On Wednesday, longer-term Swedish market interest rates fell by around 0.10–0.20 percentage points. Shorter-term interest rates also fell. Interest rates affect banks' borrowing costs and several lenders referred to rising market interest rates when they chose to raise their mortgage rates in March.
"The war in the Middle East is shaking up the financial markets, which has led to a sharp rise in market interest rates with longer maturities. Unfortunately, this means that we are forced to raise fixed mortgage interest rates," wrote the state mortgage bank SBAB in a press release in March.
Review the interest rates
It now remains to be seen how mortgage lenders choose to act after market interest rates fall.
The banks have to make these decisions themselves. But I can say that if the banks' financing costs are lower, it is also natural for them to review their interest rates for customers and offer competitive terms, says Langemark.
TT has asked the major banks and SBAB whether they will adjust their mortgage rates.

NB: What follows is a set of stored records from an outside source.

First-principles data

[GGA-PBEsol] (100) Hg5S2Se2Te surface (space group I-4m2, No. 119), 8.7 Å thick: ionization potential (IP) = 5.11 eV
[GGA-PBEsol] (100) VTaO5 surface (space group P4/n, No. 85), 10.2 Å thick (remark: doubtful: the cell's symmetry or starting geometry may have kept it from a lower structure): ionization potential (IP) = 7.17 eV
[HSE] (100) HgLi2SiSe4 surface (space group I-42m, No. 121), 11.4 Å thick: ionization potential (IP) = 5.63 eV
[WC] (10-10) MnBaP2Se8 surface (space group P-3, No. 147), 10.5 Å thick: ionization potential (IP) = 5.64 eV
[r²SCAN] (001) dibarium silicide surface (space group Pnma, No. 62), 5.0 Å thick: ionization potential (IP) = 1.75 eV
[HISS] LiMnF4 (space group P21/c), (110) surface, 8.5 Å film: ionization potential (IP) = 9.94 eV
[r²SCAN] weissbergite (TlSbS2) (space group P-1), (001) surface, 11.2 Å film: ionization potential (IP) = 5.32 eV
[LDA] KFeCl4 (space group P21/c), (001) surface, 9.7 Å film: ionization potential (IP) = 7.23 eV
[HISS] (11-20) SnCd2S2Se surface (space group P3m1, No. 156), 4.0 Å thick: ionization potential (IP) = 6.31 eV
[GGA-PBEsol] CaCdPH (space group P63mc), (11-20) surface, 10.5 Å film: ionization potential (IP) = 4.26 eV
[r²SCAN] (101) Cs2TeCl4I2 surface (space group I4/mmm, No. 139), 18.8 Å thick: ionization potential (IP) = 5.94 eV
[GGA-PBEsol] Cd5STe4 (space group Cm), (010) surface, 6.8 Å film: ionization potential (IP) = 5.35 eV
[WC] TlHfSe2Cl (space group P21/m), (100) surface, 8.2 Å film: ionization potential (IP) = 5.48 eV
[GGA-PBEsol] BaScCuTe3 (space group P21/m), (001) surface, 9.2 Å film: ionization potential (IP) = 4.68 eV
[GGA-PBEsol] (0001) SnInBr3 surface (space group R-3, No. 148), 14.2 Å thick: ionization potential (IP) = 5.09 eV
[HSE] (010) Cd3PbSe2Te2 surface (space group Amm2, No. 38), 5.0 Å thick: ionization potential (IP) = 5.47 eV
[r²SCAN] (100) ordered HgSe0.2Te0.8 surface (space group I-4, No. 82), 10.2 Å thick: ionization potential (IP) = 5.50 eV
[r²SCAN] (110) ordered CdS0.5Se0.5 surface (space group I-42d, No. 122), 6.3 Å thick: ionization potential (IP) = 5.99 eV
[WC] (100) AuCs2H5 surface (space group I4mm, No. 107), 9.3 Å thick: ionization potential (IP) = 3.10 eV
[GGA-PBEsol] Cu2SnCl6, Au substituting for Cu in a sheet, 1 in 8: ionization potential (IP) = 6.00 eV
[mTASK] Cd3Se2Te (space group Fdd2), (010) surface, 6.6 Å film: ionization potential (IP) = 5.71 eV
[r2SCAN+D3(BJ)-ATM] cadmium diiodide (space group R-3m, No. 166), 2D sheet, layer count 3: ionization potential (IP) = 6.61 eV
[optB86b-vdW] AcAt3, (0001) slab, thickness ≈ 12 Å, I substituted for the outermost At: ionization potential (IP) = 5.64 eV
[HSE] (100) CaCs2I4 surface (space group I4/mmm, No. 139), 15.1 Å thick: ionization potential (IP) = 6.08 eV
[HSE] (10-10) Cs2Sb2Al2O7 surface (space group P-3m1, No. 164), 9.9 Å thick: ionization potential (IP) = 4.37 eV
[HSEsol] (11-20) wurtzite magnesium monosulfide surface, 10.1 Å thick: ionization potential (IP) = 7.16 eV
[WC] (010) Al2Cs2P2S surface (space group C2/m, No. 12), 7.9 Å thick: ionization potential (IP) = 3.90 eV
[r²SCAN] (010) Zn4MgSe4Te surface (space group Imm2, No. 44), 8.2 Å thick: ionization potential (IP) = 5.70 eV
[r²SCAN] (100) CuScOS surface (space group P4/nmm, No. 129), 3.6 Å thick: ionization potential (IP) = 4.57 eV
[MS1] MgCd3S3Se (space group Cm), (010) surface, 10.3 Å film: ionization potential (IP) = 6.12 eV
[N12] (010) Mg5CaSe6 surface (space group C2/m, No. 12), 11.7 Å thick: ionization potential (IP) = 4.83 eV
[HSE] Pb4SnSe2Te3 (space group Imm2), (010) surface, 12.6 Å film: ionization potential (IP) = 4.62 eV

"We follow market developments and adapt to prevailing circumstances. We will communicate any changes to our mortgage or savings rates when a decision is made," wrote David Henriksson, press officer at SEB.
Similar messages are coming from competitors.
Passive customers
As a consumer, you should be vigilant, according to Moa Langemark at the Swedish Financial Supervisory Authority.
When interest rates fall, it's important to check how your bank is doing. If it's lagging behind and not taking action, and you see that other banks are starting to lower their interest rates, it's definitely time to look for a lender with better terms.
Langemark notes that banks have made historically high profits in recent quarters, and that this is a sign that consumers are too passive.
This indicates that we, as bank customers, need to become more active and question the banks and the offers they provide, and leave the bank if we feel that it is not acting in accordance with prevailing conditions.